Smelling a Fish May Improve Critical Thinking Skills
New research shows that gross smells can foster a healthy sense of distrust
When you’re distrustful of something, you might say that it's "fishy.” Now, writes Popular Science’s Alexandra Ossola, that term may take on a new meaning — new research shows that the smell of fish not only makes people more suspicious, but may boost critical thinking skills.
Ossola reports that the new study used a common logical error, some math problems and the not-so-sweet smell of fish oil to achieve its results. In an attempt to discover how fishy smells influence the way humans process information, researchers conducted two tests: exposing people to incidental fishy smells, then seeing how well they identified semantic distortions and debunked their own false hunches.
First, researchers asked people a question that demonstrates what’s known as “The Moses Illusion,” a cognitive slip-up that occurs when people are asked a deceptively simple question.
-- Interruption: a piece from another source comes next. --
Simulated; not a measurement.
{"formula": "Li14Mn2S9", "space_group": "P-3", "property": "band gap", "method": {"name": "HSE06, without phonons or spin–orbit coupling", "program": "dft", "known_error": "In our tests on eight chalcogenides of divalent manganese, HSE06 missed the measured gap by 0.3 eV on average, and was about 1 eV too narrow in the one oxide."}, "notes": ["Whether the gap is direct is judged in the zone of the magnetic cell, which is twice as large as the crystal's primitive cell and folds its bands.", "Excitations within a partly filled d shell can absorb light far below this gap.", "The remaining notes are on the crystal's structure and ground state.", "r²SCAN can choose the wrong magnetic order, or give one to a crystal that really has none."], "structure": {"cell": {"a": 7.04, "c": 9.873}, "sites": [["Li", "2c", 0, 0, 0.2511], ["Li", "6g", 0.0229, 0.3467, 0.0891], ["Li", "6g", 0.0386, 0.6773, 0.4111], ["Mn", "2d", "1/3", "2/3", 0.7441], ["S", "1a", 0, 0, 0], ["S", "2d", "1/3", "2/3", 0.986], ["S", "6g", 0.0258, 0.6883, 0.6616]], "relaxed_in": "r²SCAN", "starting_structure": "a calculated one from the Materials Project"}, "values": {"band_gap_eV": 3.83, "gap_type": "indirect", "least_direct_gap_eV": 3.92}, "ground_state": {"method": "r²SCAN", "program": "dft", "energy_above_hull_meV_per_atom": 15, "band_gap_eV": 2.86, "magnetic_order": "antiferromagnetic"}, "run_times": {"this_property": ["HSE06 single point with band energies (50 atoms, 8 k-points, bands at 5 k-points, spin-polarised): 2.1 min on 32 vCPUs (Intel Xeon)."]}}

The illustion gets its name from the most common example of the trick:,when people familiar with the Bible are asked how many animals of each kind Moses took on the ark, they usually answer “two of each” — even though it was Noah, not Moses, who rescued animalkind in the Biblical tale.
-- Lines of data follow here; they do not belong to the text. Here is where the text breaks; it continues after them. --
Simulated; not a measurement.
{"formula": "Nd(NH2SO3)3·2H2O", "space_group": "P-1", "property": "band gap", "method": {"name": "HSE06, without phonons or spin–orbit coupling", "program": "our DFT code", "known_error": "In our tests on 19 crystals other than halides to which it gave over 6 eV, HSE06 missed the measured gap, mostly an edge of absorption, by 0.65 eV on average, and was usually too narrow."}, "notes": ["Real 4f levels can lie within the gap, and absorb light below it.", "Coordinates of k are in the reciprocal axes of the conventional cell.", "The remaining notes are on the crystal's structure and ground state.", "Nd is calculated as trivalent, with its 4f electrons held in the core, so their moment and levels are left out. Its PAW file is pslibrary's, regenerated with an added f projector that was set by agreement with VASP."], "structure": {"cell": {"a": 7.772, "b": 8.958, "c": 9.172, "alpha": 118, "beta": 94.42, "gamma": 92.16}, "sites": [["Nd", "2i", 0.2227, 0.3763, 0.2147], ["N", "2i", 0.2183, 0.9113, 0.2529], ["N", "2i", 0.2344, 0.3275, 0.6945], ["N", "2i", 0.3211, 0.8669, 0.736], ["H", "2i", 0.1232, 0.9742, 0.3239], ["H", "2i", 0.1341, 0.2396, 0.6236], ["H", "2i", 0.193, 0.4462, 0.7517], ["H", "2i", 0.2823, 0.019, 0.1362], ["H", "2i", 0.3054, 0.0197, 0.964], ["H", "2i", 0.3185, 0.8987, 0.3245], ["H", "2i", 0.3309, 0.3226, 0.8777], ["H", "2i", 0.3871, 0.7847, 0.7624], ["H", "2i", 0.3946, 0.9032, 0.6686], ["H", "2i", 0.5098, 0.3454, 0.9878], ["S", "2i", 0.1364, 0.768, 0.6215], ["S", "2i", 0.1379, 0.7236, 0.1049], ["S", "2i", 0.3944, 0.3223, 0.5847], ["O", "2i", 0.0299, 0.2431, 0.9519], ["O", "2i", 0.0356, 0.7433, 0.738], ["O", "2i", 0.0665, 0.8824, 0.5654], ["O", "2i", 0.1177, 0.6075, 0.1757], ["O", "2i", 0.1709, 0.6039, 0.4859], ["O", "2i", 0.2608, 0.6694, 0.9817], ["O", "2i", 0.3119, 0.0906, 0.0849], ["O", "2i", 0.3226, 0.2866, 0.4183], ["O", "2i", 0.3842, 0.3407, 0.9864], ["O", "2i", 0.4975, 0.1881, 0.5778], ["O", "2i", 0.4833, 0.4931, 0.6796]], "relaxed_in": "r²SCAN+rVV10", "starting_structure": "a calculated one from the Materials Project"}, "values": {"band_gap_eV": 7.47, "gap_type": "indirect", "valence_top_at": "zone-boundary point k = (0, 0.5, 0)", "conduction_bottom_at": "Γ", "least_direct_gap_eV": 7.53, "least_direct_gap_at": "Γ"}, "ground_state": {"method": "r²SCAN+rVV10", "program": "our DFT code", "energy_above_hull_meV_per_atom": 87, "band_gap_eV": 6.19, "magnetic_order_without_4f_moments": "none"}, "run_times": {"this_property": ["Our DFT code, HSE06 single point with band energies (56 atoms, 12 k-points, bands at 7 k-points): 8.1 min on 16 vCPUs (AMD EPYC)."]}}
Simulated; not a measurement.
{"formula": "Zn2SnS4", "space_group": "I-42m", "property": "refractive index and optical absorption", "method": {"name": "r²SCAN by independent particles, moved to HSE06's gap, without excitons, local fields, phonons or spin–orbit coupling", "program": "dft", "known_error": "In our tests on 54 crystals with direct gaps over 1.2 eV, it missed the refractive index measured below the gap by 3% on average, while Abbe numbers were about a quarter too high, and absorption near the edge was often only half the measured."}, "notes": ["The onsets share the error of HSE06's gap. In our tests on 150 semiconductors to which it gave 1 to 4 eV, HSE06 missed the measured gap by 0.3 eV on average, and was up to about 1 eV too narrow in ionic ones.", "The remaining notes are on the crystal's structure and ground state.", "The gap in r²SCAN is typically 20 to 30% too narrow, by our tests."], "structure": {"cell": {"a": 5.428, "c": 10.711}, "sites": [["Zn", "4d", 0, 0.5, 0.25], ["Sn", "2a", 0, 0, 0], ["S", "8i", 0.2385, 0.2385, 0.3752]], "relaxed_in": "r²SCAN", "starting_structure": "a calculated one, made by putting other elements into a structure from the Materials Project or the Crystallography Open Database and relaxing it with the learned potential PET-OMat"}, "values": {"refractive_index_at_long_wavelengths": 2.37, "electronic_permittivity": 5.62, "refractive_index_at_589_nm": 2.51, "refractive_index_at_589_nm_by_polarisation": {"across c": 2.51, "along c": 2.5}, "birefringence_at_long_wavelengths": 0.007, "birefringence_at_589_nm": 0.007, "abbe_number": 11, "onset_of_direct_absorption_at_1_per_μm_eV": 2.87, "onset_above_band_gap_eV": 0.05, "onset_of_direct_absorption_at_10_per_μm_eV": 3.47, "direct_absorption_at_589_nm_per_μm": 0, "efficiency_of_an_ideal_solar_cell_0.5_μm_thick_by_direct_absorption_percent": 6.1}, "ground_state": {"method": "r²SCAN", "program": "dft", "energy_above_hull_meV_per_atom": 42, "magnetic_order": "none"}, "notes_on_the_results": {"notes": ["Every transition is moved up by 0.64 eV, which makes the least direct gap 2.82 eV, as in HSE06. That is also its band gap.", "The transition across r²SCAN's least direct gap, at Γ, is allowed: its Kane energy 2|p|²/m is 2.33 eV, as a mean over polarisations (0.00 across c and 7.0 along c). Another strong transition lies only 0.05 eV higher, and isn't counted.", "The polarisations' onsets lie close together: their spread, from where one reaches 1 per μm to where all do, is 0.05 eV.", "Up to 10 eV, the mean ε₂, smoothed, has peaks of 4.4 at 3.9 eV and 11 at 6.4 eV.", "Sunlight (AM1.5G) offers 2.9 mA/cm² above the band gap of 2.82 eV, of which a film 500 nm thick on a mirror, with no reflection at its front, absorbs 2.6. With only the radiative loss of a perfect absorber with that gap, a film's efficiency would be 6.1%."]}, "run_times": {"this_property": ["HSE06 single point with band energies (7 atoms, 75 k-points, bands at 5 k-points): 18 s on 16 vCPUs (AMD EPYC).", "r²SCAN single point with independent-particle optics, 2 runs (7 atoms, 5×5×5 k-mesh): 9 s (1 k-point for the optics, 13 empty bands) and 57 s (31 empty bands) on 4 vCPUs (AMD EPYC).", "Together these used 9.2 vCPU-minutes."]}}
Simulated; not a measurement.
{"formula": "LiZn3F8", "space_group": "Cm", "property": "plasma frequency and Fermi velocity", "method": {"name": "r²SCAN", "program": "The DFT code and BoltzTraP2 26.3.1", "known_error": "In our tests on 28 metals, its plasma frequencies missed the measured ones by 13% in the median and were mostly too high, most of all in the magnets Fe and FeSn, at 1.7 and 2.6 times the measured."}, "notes": ["BoltzTraP2 interpolated the bands from 1018 irreducible k-points. The sums over the Fermi surface are at 300 K, without spin–orbit coupling. The plasma frequency is Drude's, unscreened. All electrons are taken to have one mean free path λ, which isn't calculated. Correlations that make electrons heavier are left out.", "These are the figures of the magnetic order that is given, and can change much with that order.", "The remaining notes are on the crystal's structure and ground state.", "Without a U, r²SCAN can turn an insulating oxide or halide with moments into a metal.", "r²SCAN can give a metal moments that are too large, or that the real one lacks, and can choose the wrong order."], "caution": "The crystal's structure or ground state is in some doubt; see the notes after the results.", "structure": {"cell": {"a": 12.945, "b": 3.867, "c": 6.501, "beta": 108.39}, "sites": [["Li", "2a", 0, 0, 0], ["Zn", "2a", 0.0858, 0, 0.5873], ["Zn", "2a", 0.2963, 0, 0.9895], ["Zn", "2a", 0.3901, 0, 0.5984], ["F", "2a", 0.05, 0, 0.2926], ["F", "2a", 0.1291, 0, 0.8997], ["F", "2a", 0.2486, 0, 0.657], ["F", "2a", 0.3293, 0, 0.2937], ["F", "2a", 0.4455, 0, 0.9226], ["F", "2a", 0.5549, 0, 0.5914], ["F", "2a", 0.8124, 0, 0.9842], ["F", "2a", 0.9234, 0, 0.6206]], "relaxed_in": "r²SCAN", "starting_structure": "a calculated one from the Alexandria database"}, "values": {"plasma_frequency_eV": 1.18, "rms_fermi_velocity_1e5_m_per_s": 1.69, "resistivity_times_mean_free_path_1e-16_ohm_m2": 67.7, "lowest_plasma_frequency_eV": 0.33, "highest_plasma_frequency_eV": 1.92, "resistivity_times_mean_free_path_along_best_axis_1e-16_ohm_m2": 26.2, "resistivity_times_mean_free_path_along_worst_axis_1e-16_ohm_m2": 683, "spin_polarisation_of_current_percent": -96}, "ground_state": {"method": "r²SCAN", "program": "dft", "energy_above_hull_meV_per_atom": 55, "magnetic_order": "ferromagnetic", "kind_of_order_is_decided_in_this_method": false}, "notes_on_the_results": {"notes": ["The plasma frequency is 1.92 eV along b, 0.64 at 2° from the normal to the ab plane and 0.33 at 2° from a, with a root mean square of 1.18.", "The resistivity times λ is 26.2 × 10⁻¹⁶ Ω m² along b, 216 at 10° from the normal to the ab plane and 683 at 10° from a, with a harmonic mean of 67.7.", "The mean plasma frequency is 0.17 eV for the majority spin and 1.17 eV for the minority spin, which add in squares. In these sums the two spins have 0.04 and 0.20 states per eV and atom, with root-mean-square velocities of 0.58 and 1.84 × 10⁵ m/s. With one relaxation time, the current's spin polarisation is 96%, in favour of the minority spin.", "The remaining notes are on the crystal's structure and ground state.", "The magnetic order is undecided, since the lowest states are too close to rank with confidence.", "The ground state's Fermi level lies about 0.4 eV below a gap of about 5.2 eV, with 1 hole between them for every 12 atoms."]}, "run_times": {"this_property": ["r²SCAN single point with band energies, 6 runs (12 atoms, 640 k-points, spin-polarised): from 18 s (bands at 144 k-points) to 2.3 min (bands at 320 k-points) on 16 vCPUs, summing to 5.7 min.", "BoltzTraP2, band interpolation and Boltzmann transport, 3 runs (12 atoms, 7 bands): from 3 s (144 irreducible k-points) to 6 s (1,018 irreducible k-points) on 4 vCPUs (Intel Xeon), summing to 12 s.", "Together these used 93 vCPU-minutes."]}}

When participants were exposed to the Moses question in a booth that had been sprayed with fish oil, they caught the error more frequently (41 percent of the time as opposed to only 16 percent in a booth that didn’t smell fishy). The results were similar when people were asked to test their own false mathematical hypothesis while under the influence of eau de fish.
What’s the point of uncovering people’s distrust while caught in fishy situations? To researchers, the tests illustrate not only that a skeptical mindset can help people make better decisions, but that smell could be used to improve or even impair decision-making. It’s your call whether to take a whiff of fish before you make your next big decision, but in this case at least, it might not hurt to follow your nose.